As readers know, I am an ambivalent but devoted Anglophile. So I truly savored "A Symposium on London" in the Spring 2011 issue of The Threepenny Review (a periodical that I posted about on 3/14/10). In the "symposia" frequently published in that quarterly, various authors are asked to write about a given topic, and the contributions are varied, original, and often surprising; it is always a pleasure to read them. The current symposium is no exception...what a trove of riches! James Lasdun writes of coming home from boarding school to his family's house in Notting Hill Gate, just as the "flowering hippie culture" blossomed. Robert Pinsky tells the story of his year in London in the early 1970s, which was, "for a young American of my living in the past...the houses seemed like survivals from nineteenth-century fiction." Anne Wagner, living in London now, mourns what she perceives as the homogenization of London, and concludes that she is "going to have to settle for an imaginary London, artificially built up" out of bits and pieces of current and former aspects of the city. James Campbell, a Scot, writes about how he gradually came to identify himself as a Londoner, partly through his exciting discovery that Robert Louis Stevenson had lived in the same neighborhood that Campbell did.

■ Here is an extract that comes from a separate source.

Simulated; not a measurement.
{"formula": "AgS2O7", "space_group": "P-1", "property": "effective masses", "method": {"name": "r²SCAN without spin–orbit coupling or phonons, as the bare bands' conductivity masses, averaged over each edge's carriers at 300 K", "program": "The DFT code and BoltzTraP2 26.3.1", "known_error": "We have no test on magnets or on bands as narrow as its electrons', whose masses depend strongly on the functional, and whose real carriers often hop as small polarons."}, "notes": ["A carrier's mass is the harmonic mean over directions.", "The distance to the next band is the least at one k-point, among the states within 0.1 eV of the edge.", "A density-of-states mass is that of one band with both spins which would hold as many carriers.", "The moments are held in their order, which a real crystal may have lost at 300 K. Another order, even of nearly the same energy, can halve or double a heavy mass.", "Values are capped at 50 mₑ. A heavier mass is only rough, and the interpolation's noise can make it far too light.", "Coordinates of k are in the reciprocal axes of the conventional cell.", "The remaining notes are on the crystal's structure and ground state.", "r²SCAN can choose the wrong magnetic order, or give one to a crystal that really has none."], "caution": "Some of these results are doubtful; see the notes after them.", "values": {"electron_mass_mₑ": 3.0, "electron_masses_by_direction_mₑ": {"at 13° from [1−1−1]": 1.4, "at 18° from [1−11]": 3.7, "at 14° from [110]": 30}, "electron_density_of_states_mass_mₑ": 6.0, "effective_density_of_conduction_states_at_300_K_per_cm3": 3.7e+20, "conduction_bottom_at": "near k = (−0.13, 0.24, 0.39)", "distance_to_the_next_conduction_band_of_its_spin_eV": 4.72, "distance_to_the_conduction_bottom_of_the_other_spin_eV": 0.14, "hole_mass_mₑ": 2.4, "hole_masses_by_direction_mₑ": {"at 20° from [10−1]": 1.2, "at 15° from [1−11]": 2.4, "at 17° from [110]": "over 50"}, "hole_density_of_states_mass_mₑ": 4.8, "effective_density_of_valence_states_at_300_K_per_cm3": 2.6e+20, "valence_top_at": "near k = (−0.02, 0.34, 0.39)", "distance_to_the_next_valence_band_of_its_spin_eV": 0.41, "distance_to_the_valence_top_of_the_other_spin_eV": 0.13}, "structure": {"cell": {"a": 5.218, "b": 6.884, "c": 8.715, "alpha": 90.74, "beta": 94.06, "gamma": 102.46}, "sites": [["Ag", "1a", 0, 0, 0], ["Ag", "1h", 0.5, 0.5, 0.5], ["S", "2i", 0.0433, 0.6344, 0.2548], ["S", "2i", 0.3224, 0.7462, 0.7933], ["O", "2i", 0.086, 0.2981, 0.6223], ["O", "2i", 0.1303, 0.8726, 0.8017], ["O", "2i", 0.1375, 0.779, 0.1398], ["O", "2i", 0.1796, 0.5267, 0.8507], ["O", "2i", 0.2483, 0.5256, 0.2978], ["O", "2i", 0.3626, 0.7233, 0.6301], ["O", "2i", 0.451, 0.2048, 0.1009]], "relaxed_in": "r²SCAN", "starting_structure": "a guess, made by putting other elements into another crystal's structure, and relaxing or resizing it with learned potentials"}, "ground_state": {"method": "r²SCAN", "program": "dft", "energy_above_hull_meV_per_atom": 0, "magnetic_order": "ferrimagnetic"}, "notes_on_the_results": {"notes": ["The valence band comes within 0.02 eV of its top at a point near k = (−0.13, 0.24, 0.39) too.", "Holes, whose edge lies at a point near k = (−0.02, 0.34, 0.39): 1.20 mₑ at 20° from [10−1], 2.37 at 15° from [1−11] and 72 at 17° from [110], with a harmonic mean of 2.37. Their band comes within 0.02 eV of that edge at a point near k = (−0.13, 0.24, 0.39), where the gap counts as direct. Their density-of-states mass, that of one band with both spins which would hold as many carriers as all their valleys do, is 4.79 mₑ. At the edge's own wavevector, the next band of its spin lies 0.70 eV lower. Among the states within 0.1 eV of the edge, that vertical distance falls to about 0.41 eV. The other spin's edge lies about 0.13 eV lower.", "The gap of these bands, 0.61 eV, is well under HSE06's, 1.98, so their edges may be other states than the real ones, or have other shapes.", "The remaining notes are on the crystal's structure and ground state.", "Its opposed Ag moments are equal, as in an antiferromagnet, and it counts as ferrimagnetic only because no symmetry relates their sites.", "Without a U, the gap in r²SCAN of a compound with moments on an open d shell can be several times too narrow."]}, "run_times": {"this_property": ["r²SCAN single point with band energies, 6 runs (20 atoms, 140 k-points, spin-polarised): from 25 s (bands at 2 k-points) to 62 s (bands at 320 k-points) on 16 vCPUs (AMD EPYC), summing to 4.3 min.", "BoltzTraP2, band interpolation and Boltzmann transport (20 atoms, 5 bands, 613 irreducible k-points): 12 s on 4 vCPUs (AMD EPYC).", "Together these used 70 vCPU-minutes."]}}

Wendy Steiner fondly remembers her three years in London in the 1980s as "a time of continual, uncanny exhilaration...." For her, "All those literary palaces and parks and seedy alleys that filled my imagination -- Baker Street, Kensington Gardens, Whitehall, the Strand -- now filled the literal fog of afternoon walks....The nightingales we heard on Hampstead Heath were Keats's nightingales, and the gathering shadows on the Heath took on a touch of the sublime as we recited Blake's 'Tyger'...." And Dee Shulman concludes her piece as follows: "I still wake up every morning and giggle with delight at the sheer bloody deliciousness of our fabulous, filthy, noisy, beautiful, scary, wildly exuberant London."